Ensemble Learning

Ensemble learning is a technique that combines multiple machine learning models to produce a single model with better predictive performance. The idea is that by combining multiple models, we can reduce the variance of the model, and thus improve the predictive performance.

Boosting

AdaBoost

Given a set of base classifiers \(\phi_1, \phi_2, \ldots, \phi_M\), AdaBoost combines them into a single classifier. The base classifiers are trained sequentially, with each subsequent classifier trained on the misclassified examples of the previous classifier. The final classifier is a weighted sum of the base classifiers.

The most important part of AdaBoost is the weighting of the base classifiers, and the weight of each training example. The weight of each training example is updated after each iteration, and the weight of each base classifier is updated after each iteration. The weight of each training example is updated based on the error of the previous classifier, and the weight of each base classifier is updated based on the error of the current classifier.

The \(m\)-th base classifier is trained on the training examples \(\mathcal{D_m}\), where the weight of each training example is \(w_{m, i}\), and the weight of each base classifier is \(\alpha_m\).

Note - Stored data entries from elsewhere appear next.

Calculated properties

rSCAN predicts that the (001) surface of Li2PtF6 (lithium hexafluoroplatinate(IV)) (P42/mnm, #136) (d_slab = 18.3 Å) has an electron affinity of 4.68 eV.

MACE-MPA-0 (machine-learned potential) predicts that a neutral H interstitial in HfTiO4 (Pc) (24-atom cell, from the pure elements) has an energy of formation of -0.06 eV.

DFT (PBEsol) predicts that Al replacing Cd (next to 6 S) in ordered CdS0.75Te0.25 (R-3m, #166) (1-in-16 replacement) has a DOS within ~0.4 eV of EF of 0.127 states/eV per atom.

MACE-MPA-0 (machine-learned potential) predicts that MnFeNi (P3m1, #156) has a bulk modulus of 129 GPa.

DFT (PBE) gives ordered Hf0.5Zr0.5O2(010) (Cmmm, #65) (d_slab = 10.4 Å) an electron affinity of 4.17 eV.

DFT (PBE) predicts that FeAl2F9 (P-3m1, #164) has a formation energy per atom of -3.02 eV/atom.

PET-OMat-S (machine-learned potential) predicts that Ca3Ag3AsP2 (P-62c, #190) has a formation energy per atom of -0.76 eV/atom.

HSE06 hybrid DFT gives RbNaH2O2 (Pm) (under +1% of biaxial strain in the (001) plane (on the ordered crystal's own axes)) a calculated max. energy gap near EF of 4.106 eV and a calculated HOMO-LUMO energy gap ΔEHL of 4.106 eV.

r2SCAN+D3(BJ) gives P replacing Se in Bi2O2Se (bismuth oxyselenide) (I4/mmm, #139) (1-in-5 replacement) a largest atomic spin magnetic moment of 0.480 μB.

r2SCAN meta-GGA gives Mg2CdZnTeSO2 (Pm, #6) a formation energy per atom of -1.44 eV/atom.

r2SCAN+D4 predicts that Cd9ZnHg2S12 (Cm, #8) (remark: doubtful: it includes the strain energy of another functional's geometry) has an E_mix (ref. Cd3ZnS4 and Cd3HgS4, both Cm) of -3.133 meV atom⁻¹.

MACE-MPA-0 (machine-learned potential) predicts that ordered SnSi1.5Ge0.5C2 (R3m, #160) has an elastic stiffness c44 of 47.78 GPa.

DFT (PBEsol) predicts that Ga2NAs(11-20) (R3m, #160) (d_slab = 3.6 Å) has a VBM depth below vacuum of 4.61 eV.

r2SCAN meta-GGA predicts that ordered PtGe0.5Si0.5 (Pmma, #51) has a DOS within ~0.2 eV of EF of 0.165 states/eV per atom.

optB86b-vdW gives the (100) surface of Co3B (tricobalt boride) (Pnma, #62) (d_slab = 7.6 Å) (remark: doubtful: it includes the strain energy of another functional's geometry) a surface energy per unit area of 3.21 J m⁻².

In experiments on SnSe2 (P-3m1), the electron affinity is 5.18 eV (n-type). r2SCAN+rVV10 gives the (110) surface of SnSe2 (tin diselenide) (I-42d, #122) (d_slab = 8.2 Å) an electron affinity of 4.76 eV.

r2SCAN meta-GGA predicts that delta-molybdenum mononitride (P63mc, #186) has a DOS within ~0.4 eV of EF of 0.357 states/eV per atom.

Experimentally, MgO (Fm-3m) has an electron affinity of 1 eV. MS2 predicts that the (110) surface of MgO (Fm-3m) (9.0 Å film) has an electron affinity of 2.54 eV.

PBE+D3(BJ) gives ordered Zn0.5Cd0.5Cl1.5Br0.5 (P3m1, #156) an average volume per atom of 24.1 Å3/atom.

DFT (PBEsol) gives Ru2Pt(110) (C2/m, #12) (d_slab = 10.4 Å) a DOS within ~0.2 eV of EF of 1.379 states/eV per atom.

PET-OMAD-S (machine-learned potential) predicts that the (010) surface of YAl3N4 (Cm) (4.9 Å film) has a surface energy per unit area of 1.51 J m⁻².

DFT (PBEsol) gives Cd replacing Ga (site 2 of 2) in Lu3GaO6 (R-3, #148) (1-in-4 replacement) a total spin moment per cell of 1 μB and a largest atomic spin magnetic moment of 0.093 μB.

DFT (PBEsol) gives a neutral Sn vacancy in SnGeO4 (Pmn21) (24-atom cell) an average outward movement of the atoms coordinating the defect site of 0.035 Å and a maximum displacement of a host atom from its unrelaxed position of 0.371 Å.

PBEsol+U predicts that ordered Ba0.5Sr0.5Zr0.5Ti0.5O3 (F-43m, #216) (remark: doubtful) has a directionally averaged hole effective mass (harmonic mean) of 1.189 mₑ.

When the (110) surface of Fe2PtAu (space group P4/mmm) (5.7 Å film) is calculated with rMS-RPBEl, the D(E) averaged from about 0.2 eV below to about 0.2 eV above EF is 0.648 states/eV per atom, the spin polarization ratio near the Fermi energy is -47.80 % and the highest spin magnetic moment among all atomic sites is 3.233 Bohr magnetons.

We ran HSE on a substitutional W impurity at the As site in orthorhombic Cu₃AsS₄ (on 1 of 4 sublattice sites) (remark: doubtful: it includes the strain energy of another functional's geometry) and found that its ΔE_sub is 0.10 eV.

When neutral interstitial Ag in SrAg₇Zn₅ (space group C2) (26-atom host supercell) is calculated with HSE, the D(E) averaged from about 0.4 eV below to about 0.4 eV above EF is 0.269 states/eV per atom.

We ran DFT-LDA on a neutral missing In atom (site 3 of 4) in In₈P₇As (space group Pmmm) (32-atom simulation cell, with respect to the elemental phases) (remark: doubtful: it includes the strain energy of another functional's geometry) and found that its energy of formation is 2.22 eV.

When the (110) Ru₃ZnSi₂ surface (space group P4/mmm) (8.2 Å thick layer) is calculated with GGA-PBEsol, the surface energy per unit area is 2.21 J m⁻².

When the (11-20) Ta₂NbWC₃ surface (space group R3m) (4.6 Å thick layer) is calculated with r²SCAN, the WF is 3.98 eV.

We ran TASK on a (10-10) surface slab of CaSn₂ (approximately 12 Å thick, with Pb on the outermost Sn sites) (remark: doubtful) and found that its WF is 3.90 eV.

When a (100) surface slab of Y₈Ag₂Ga (~8 Å thick, indexed on the ordered crystal's axes) is calculated with WC, the D(E) averaged from about 0.2 eV below to about 0.2 eV above EF is 1.278 states/eV per atom.

When the (010) V₂FePt₃ surface (space group Cmmm) (5.7 Å thick layer) is calculated with HSE (remark: not the ground state), the total magnetic moment per atom is 1.45 μ_B/atom.

We ran HSEsol on a (001) film of GaBr2 (about 10 Å thick, with I for the outermost Br) and found that its computed band gap is 3.44 eV.

When a (0001) surface slab of Ru₄Co (~11 Å thick ({111} of the parent cubic lattice), outermost Ru replaced by Fe) is calculated with DFT-LDA (remark: doubtful), the total magnetic moment per atom is 0.40 μ_B/atom.

We ran r²SCAN on a substitutional Cd impurity at the In site (site 2 of 3) in In₃Al₃P₅As (space group P1) (on 1 of 6 sublattice sites) and found that its computed maximum bandgap in the neighbourhood of the Fermi energy is 1.669 eV and its computed electronic gap between occupied and empty levels is 0.000 eV.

We can train the base classifier by minimizing the weighted error:

\[\mathcal{J}(\phi_m,\lambda) = \sum_{i=1}^N w_{m, i} \mathcal{L}(\phi_m(x_i), y_i) + \lambda \mathcal{R}(\phi_m)\]

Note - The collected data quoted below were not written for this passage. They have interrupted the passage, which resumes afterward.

{"formula": "Sc2AlTl", "sg": "Fm-3m", "xc": "HSE", "calculated energy gap [eV]": 0.00}
{"formula": "Ba1 O3 Pd1", "sg": "P6_3mc, no. 186", "case": "under uniaxial strain of -2.4% in the [11-20] direction", "xc": "HSE", "calculated energy gap [eV]": 3.27}
{"formula": "Ag2 Se1 Te2 Ti1", "sg": "Cmc2_1, no. 36", "xc": "r²SCAN", "calculated energy gap [eV]": 0.36}
{"formula": "As2 Cu2 Ga4 S1 Se3", "sg": "C2, no. 5", "xc": "r²SCAN+D3(BJ)", "calculated energy gap [eV]": 0.32}
{"formula": "TiIrRuAl6", "sg": "P4mm", "xc": "HSE", "calculated energy gap [eV]": 0.00}
{"formula": "C1 N2 Ru2 Ti1", "sg": "P-3m1, no. 164", "xc": "HSEsol", "calculated energy gap [eV]": 0.00}
{"formula": "Ge2 S2 Se1 Sn1", "sg": "P3m1, no. 156", "xc": "r²SCAN", "remark": "doubtful: it relaxed to a cell whose proportions differ from the given one's by over 8%", "calculated energy gap [eV]": 0.22}
{"formula": "Cl2 H1 Y1", "sg": "P6_3/mmc, no. 194", "xc": "HSE06+D3(BJ)", "calculated energy gap [eV]": 5.34}
{"formula": "Ge1 O2 Sn1", "sg": "Pc, no. 7", "xc": "HSE", "calculated energy gap [eV]": 2.46}
{"formula": "Ge2 Mo1 Ni2 Pd1", "sg": "P4mm, no. 99", "case": "under uniaxial strain of -1.5% in the [001] direction", "xc": "HSE", "calculated energy gap [eV]": 0.00}
{"formula": "Zr3TiC", "sg": "Pm-3m", "xc": "HSE", "calculated energy gap [eV]": 0.00}
{"formula": "In1 Li2 Rh1", "sg": "F-43m, no. 216", "xc": "HISS", "calculated energy gap [eV]": 0.00}
{"formula": "Nb3 Ti1", "sg": "P4/mmm, no. 123", "xc": "r²SCAN", "calculated energy gap [eV]": 0.00}
{"formula": "alpha-germanium(II) telluride", "sg": "R3m, no. 160", "case": "under uniaxial strain of +1% in the [1-100] direction", "expt.": "unstrained GeTe (R3m): optical gap = 0.8 eV (crystalline, approximate absorption edge, probably Burstein-shifted above the true gap)", "xc": "HSE", "calculated energy gap [eV]": 0.70}
{"formula": "Ga2 Nb1 O8 Ta1", "sg": "Cm, no. 8", "xc": "DFT-LDA", "calculated energy gap [eV]": 3.64}
{"formula": "niobium diarsenide", "sg": "C2/m, no. 12", "case": "+1% isotropic strain within the (001) plane", "expt.": "unstrained NbAs2 (C2/m): band gap = 0 eV (a metal, no gap)", "xc": "GGA-PBEsol", "calculated energy gap [eV]": 0.00}
{"formula": "Li1 Rh1 S2", "sg": "P-3m1, no. 164", "case": "+4.5% shear, axes [0001] and [1-100]", "xc": "TASK", "calculated energy gap [eV]": 1.18}
{"formula": "Mo2 Pb3 Sn1", "sg": "Fmm2, no. 42", "xc": "HSE", "calculated energy gap [eV]": 0.00}
{"formula": "InGaAl4N3P3", "sg": "Cm", "case": "+3% uniaxial strain along [100], other dimensions held", "xc": "r²SCAN0+SOC", "calculated energy gap [eV]": 1.72}
{"formula": "Al1 Ga4 Pt2 Sr1", "sg": "Amm2, no. 38", "xc": "OFR2", "calculated energy gap [eV]": 0.00}
{"formula": "alpha-CO", "sg": "P213", "case": "at 0.5 GPa", "xc": "DFT-LDA", "calculated energy gap [eV]": 4.84}
{"formula": "Cl2 Li1 Tl1", "sg": "Cmcm, no. 63", "case": "+3% isotropic strain within the (010) plane", "xc": "DFT-LDA", "calculated energy gap [eV]": 3.21}
{"formula": "Rb2LiRhBr6", "sg": "P-3m1", "xc": "DD-r²SCANH", "calculated energy gap [eV]": 4.23}
{"formula": "Hg4STe3", "sg": "Cm", "xc": "sX-LDA", "calculated energy gap [eV]": 0.00}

DFT results

formula & space group & case & method & remark & vacuum work function [eV] \\
\hline
tetragonal CaGe2Pt4 & P4_2/mnm & (001) surface plane, 9.8 Å thick film & HSE06 & - & 4.4 \\
Hf3Si2 & P4/mbm & (100) surface, 14.0 Å film & BEEF-vdW & - & 4.1 \\
Ag4Al5 & I4/mmm & (100) surface, 12.8 Å film & r2SCAN & - & 4.2 \\
hexagonal Ir3Ni & P-6m2 & (11-20) surface plane, 5.4 Å thick film & BLYP & - & 4.2 \\
tetragonal InPtRh2 & I4/mmm & (100) surface plane, 4.0 Å thick film & r2SCAN+SOC & - & 4.8 \\
cubic MnRuVZn & F-43m & (110) surface plane, 4.2 Å thick film & r2SCAN & doubtful & 4.7 \\
In2AlSb3 & Pmmn & (100) surface, 7.5 Å film & LDA & - & 4.3 \\
SrCu & R-3m & (11-20) surface, 4.3 Å film & BEEF-vdW & - & 2.9 \\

Usually, \(w_{m,i}\) is initialized to \(\frac{1}{N}\), where \(N\) is the number of training examples.

The weight of each base classifier is updated based on the error of the current classifier:

\[\begin{aligned} w_{m+1,i} &= \left\{ \begin{array}{ll} \frac{w_{m,i}d_m}{z_{m}} & \text{if } \phi_m(x_i) \neq y_i \\ \frac{w_{m,i}}{z_m d_m} & \text{if } \phi_m(x_i) = y_i \\ \end{array} \right. \\ \end{aligned}\]

To make sure that the weights sum to 1, we normalize the weights:

\[\begin{aligned} \epsilon_m &= \sum_{i=1}^N w_{m,i}\mathbb{I}(\phi_m(x_i) \neq y_i) \\ z_{m} &= \sum_{i=1}^N w_{m,i}d_m\mathbb{I}(y_i \neq \phi_m(x_i)) + \sum_{i=1}^N \frac{w_{m,i}}{d_m}\mathbb{I}(y_i = \phi_m(x_i)) \\ &= d_m\epsilon_m + \frac{1}{d_m}(1 - \epsilon_m) \\ \end{aligned}\]

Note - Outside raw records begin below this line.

First-principles data

Q: What does B2GP-PLYP-D3(BJ)//ωB97X-D3(BJ) give for the gas-phase dissociative ionization e⁻ + BCl(NMe2) → BCl⁺ + NMe2 + 2 e⁻ (remark: not checked against measurements)?
A: The thermodynamic threshold (T = 0 K) is 13.53 eV.

Q: What does transition-state theory on optB88-vdW//r²SCAN+rVV10 (no better than guessing on published processes) give for the initial uptake of tetrakis(dimethylamido)hafnium after the inhibitor acetylacetone (enol) (100 Pa; a full layer wherever it stays) on bare Co(0001) vs. a-HfO<sub>2</sub> (6.7 OH/nm²) (precursor pressure of 10 Pa) (remark: r2SCAN+rVV10 missed its lab check on sticking probabilities; first steps on ideal surfaces, not a film's selectivity; one patch of a glass that a learned potential made; the limits are for a further step that takes 1 s or no time; this approach missed its lab check on selectivity; uptake on Co(0001) is rough; uptake on HfO2 may be too low)?
A: The lower bound on log10(r<sub>uptake</sub> on Co(0001) / r<sub>uptake</sub> on HfO<sub>2</sub>) at 150 °C is -3.7, the lower bound on log10(r<sub>uptake</sub> on Co(0001) / r<sub>uptake</sub> on HfO<sub>2</sub>) at 250 °C is -2.8, the lower bound on log10(r<sub>uptake</sub> on Co(0001) / r<sub>uptake</sub> on HfO<sub>2</sub>) at 350 °C is -2.1, the upper end of the range of log10(rate on Co(0001) / rate on HfO<sub>2</sub>) for uptake at 150 °C is 2.4, the upper end of the range of log10(rate on Co(0001) / rate on HfO<sub>2</sub>) for uptake at 250 °C is 4.9 and the upper end of the range of log10(rate on Co(0001) / rate on HfO<sub>2</sub>) for uptake at 350 °C is 5.0.

Task: estimate the HSE06 on r²SCAN+rVV10 geometries result for monoclinic (P21/c) ZrO2 with Y on 6.25% of the cation sites and Ta on 6.25% of the cation sites (clamped to the polar phase's (001) plane at -2% biaxial strain, in its own lowest orientation, one quasi-random Zr28Y2Ta2O64 cell) (remark: not checked against measurements).
Answer: calculated band gap (counting any defect levels) 5.20 eV

Q: What does r²SCAN-D4//ωB97X-D3(BJ) give for the gas-phase EI fragmentation pathway GeHI<sub>2</sub> + e⁻ → GeI<sub>2</sub> + H⁺ + 2e⁻ (remark: not checked against measurements)?
A: The thermodynamic threshold (T = 0 K) is 15.19 eV.

Task: estimate the B2GP-PLYP-D3(BJ)//ωB97X-D3(BJ) result for the gas-phase dissociative ionization e⁻ + SiH2(NCO) → SiH(NCO) + H⁺ + 2 e⁻ (remark: not checked against measurements).
Answer: thermodynamic threshold (T = 0 K) 16.11 eV

Q: What does HSE06 hybrid DFT give for substitutional Cr on the Al site (CrAl) in InAl<sub>7</sub>N<sub>8</sub> (No. 8) (at the 4b lattice site of an ordered alloy, with 4 nitrogen neighbours averaging 1.89 Å from the site, atoms exchanged with the pure elemental phases) (remark: a hybrid suits this metal reservoir poorly; not checked against measurements)?
A: The defect formation enthalpy with the Fermi energy at midgap is 2.89 eV, the favoured charge state with the Fermi energy at the middle of the band gap is 0.00 e, the formation energy (charge +2, Fermi level at VBM) is 0.38 eV, the formation energy (charge +1, Fermi level at VBM) is 0.63 eV, the formation energy (charge 0, Fermi level at VBM) is 2.89 eV and the formation energy (charge -1, Fermi level at VBM) is 6.50 eV.

Q: What does HSE06 ΔSCF on r²SCAN+rVV10 geometries give for a surface O atom (bonded to H and 2 Zr; 0.1 Å above the adsorbate-free surface's top heavy atom) beside reacted H2S (split into SH (on Zr) and H (on O)) on clean (-111) face of ZrO<sub>2</sub> in the monoclinic phase (adsorbed at a surface density of 0.75 × 10¹⁴ per cm²) (remark: its lab check passed, but had no case like this; other products may be lower)?
A: The O 1s XPS binding energy referred to the vacuum level of the surface before adsorption and calibrated to a single measured peak is 536.67 eV and the O 1s BE shift from the substrate signal is 1.49 eV.

Task: estimate the r2SCAN meta-GGA result for an O atom (bonded to 3 In and 1 Ga; 2.49 Å from the defect) at interstitial H (charge -1; as H on metal; nearest metals Zn at 1.6 Å, In at 1.8 Å, In at 3.0 Å, Ga at 3.2 Å and In at 3.2 Å) in amorphous multicomponent oxide with In, Ga and Zn cations in a mole ratio of 4:1:1 (remark: not checked against measurements; a learned potential made the glass; usually not the lowest form at this charge; without the cell's charged background, about 0.2 eV higher per unit of positive charge; with the core hole its sign may differ).
Answer: initial-state O 1s binding energy relative to the average for oxygen in the defect-free film -0.04 eV and O 1s binding energy shift in the initial-state approximation, relative to the same atom without the defect -0.10 eV

Task: estimate the RPBE ΔSCF on r²SCAN+rVV10 geometries result for a surface Al atom (bonded to 6 Ru and 4 Al, and to W of the adsorbate; 0.1 Å below the adsorbate-free surface's top heavy atom; one of 2 alike) beside reacted WCl5 (split into Cl3W (on Al and Ru) and 2 × Cl (on Al and Ru)) on bare RuAl(110) (coverage 1.00 per nm²) (remark: its lab check passed, but had no case like this; other products may be lower).
Answer: Al 2p3/2 BE shift from the substrate signal 0.30 eV

Task: estimate the PBEsol on r²SCAN+rVV10 geometries result for silicon substituted on the hafnium site at the 180° domain wall on (110) in ferroelectric Pca2_1 HfO<sub>2</sub> (with the tetragonal pattern reversed and the polar layers in register, charge 0, defect at (0, 0, 0) of the non-polar parent's cell, one defect per 73 Å² of wall) (remark: not checked against measurements).
Answer: absolute energy difference between the two domains 0.001 eV

Q: What does HSE06-D3(BJ)//r²SCAN+rVV10 give for the reaction O-Si(nPr)(OMe)2* + H2O → O-Si(nPr)(OH)(OMe)* + MeOH (co-reactant's ligand exchange; following O-H* + Si(nPr)(OMe)3 → O-Si(nPr)(OMe)2* + MeOH; the grafted Si is bonded to one O of the surface) on a-SiO<sub>2</sub> surface, OH coverage 4.1 nm⁻² (cell cross-section 1.45 nm² parallel to the surface) (remark: r2SCAN+rVV10 missed its lab check on barriers; one patch of a glass that a learned potential made)?
A: The activation energy from the adsorbed state is 1.04 eV, the TS energy vs. separated reactants is 0.70 eV, the E<sub>b</sub>,rev referenced to the adsorbed products is 0.89 eV and the overall activation energy, largest rise from any state to a later one, with desorption included is 1.04 eV.

Task: estimate the B3LYP-D4/C-PCM result for the intermediate in the aqueous cleavage of the Ga-O bond of GaF2(H2O)-OGa(OH)2(H2O) (a cluster model of Ga2O3) by HF with H3O⁺ (3 further explicit waters, etchant at 1 mol/L, its parts already together, a path on which the metal first binds the new group; at this point: with the bond whole and a new group other than water on the metal).
Answer: r(Ga–O_leaving) 1.923 Å

Task: estimate the PBEsol on HSE06 geometries result for a H–F defect pair (H<sub>i</sub>–F<sub>i</sub>) in bixbyite indium oxide (charge +1, spin 1/2, about C1 symmetry, nucleus: In with 6 O at 2.09 to 2.24 Å, 2.24 Å from the atom with the most spin) (remark: the defect's images may have set the spin's place; the isotropic part lacks core polarization).
Answer: A<sub>iso</sub>(¹¹⁵In) -152 MHz and b(¹¹⁵In) (A∥ = a + 2b) -0.55 MHz

Q: What does r²SCAN-D4//ωB97X-D3(BJ) give for the gas-phase dissociation CrO2Br → CrOBr + O (remark: not checked against measurements; the double hybrid and the other functionals disagree)?
A: The bond dissociation energy (BDE) at 0 K is 5.13 eV.

Task: estimate the LAK on r²SCAN geometries result for an O atom (bonded to 1 In, 1 Ga and 2 Zn; to 1 In, 1 Ga and 1 Zn without the defect; 3.80 Å from the defect) at interstitial H (charge +1; as a hydroxyl; nearest metals In at 2.6 Å, Zn at 2.6 Å, In at 2.6 Å, Ga at 2.7 Å and Zn at 2.9 Å) in amorphous InGaZnO4 (cooled at 3 K/ps) (remark: such values missed their lab check; a learned potential made the glass; includes a lasting rearrangement of the glass; the sign means little, as η is near 1).
Answer: ¹⁷O quadrupole coupling C_Q (eQV_zz/h) 2.17 MHz

Task: estimate the B2GP-PLYP-D3(BJ)//ωB97X-D3(BJ) result for the gas-phase dissociative ionization e⁻ + CuEt → Cu⁺ + C2H5 + 2 e⁻ (remark: not checked against measurements).
Answer: thermodynamic threshold (T = 0 K) 10.02 eV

It is expected that the sum of new weights of misclassified examples is always equal to the sum of new weights of correctly classified examples.

\[\begin{aligned} d_m\epsilon_m &= \frac{1-\epsilon_m}{d_m} \\ d_m^2\epsilon_m &= 1 - \epsilon_m \\ d_m &= \sqrt{\frac{1-\epsilon_m}{\epsilon_m}} \\ \alpha_m &= \log d_m \\ &= \frac{1}{2}\log\frac{1-\epsilon_m}{\epsilon_m} \\ z_{m} &= 2\sqrt{\epsilon_m(1-\epsilon_m)} \end{aligned}\]

where \(\alpha_m\) is the weight of the \(m\)-th base classifier, and \(z_{m+1}\) is the normalization factor. The final classifier is a weighted sum of the base classifiers:

\[\Phi(x) = \mathrm{sgn}(\sum_{m=1}^M \alpha_m \phi_m(x))\]

Appendix

Mathematical Notation

The dataset is denoted as \(\mathcal{D} = \{(x_1, y_1), (x_2, y_2), \ldots, (x_N, y_N)\}\), where \(x_i \in \mathbb{R}^d\) is the \(i\)th training example, and \(y_i \in \{-1, 1\}\) is the corresponding label. The base classifiers are denoted as \(\phi_1, \phi_2, \ldots, \phi_M\), and the final classifier is denoted as \(\Phi\).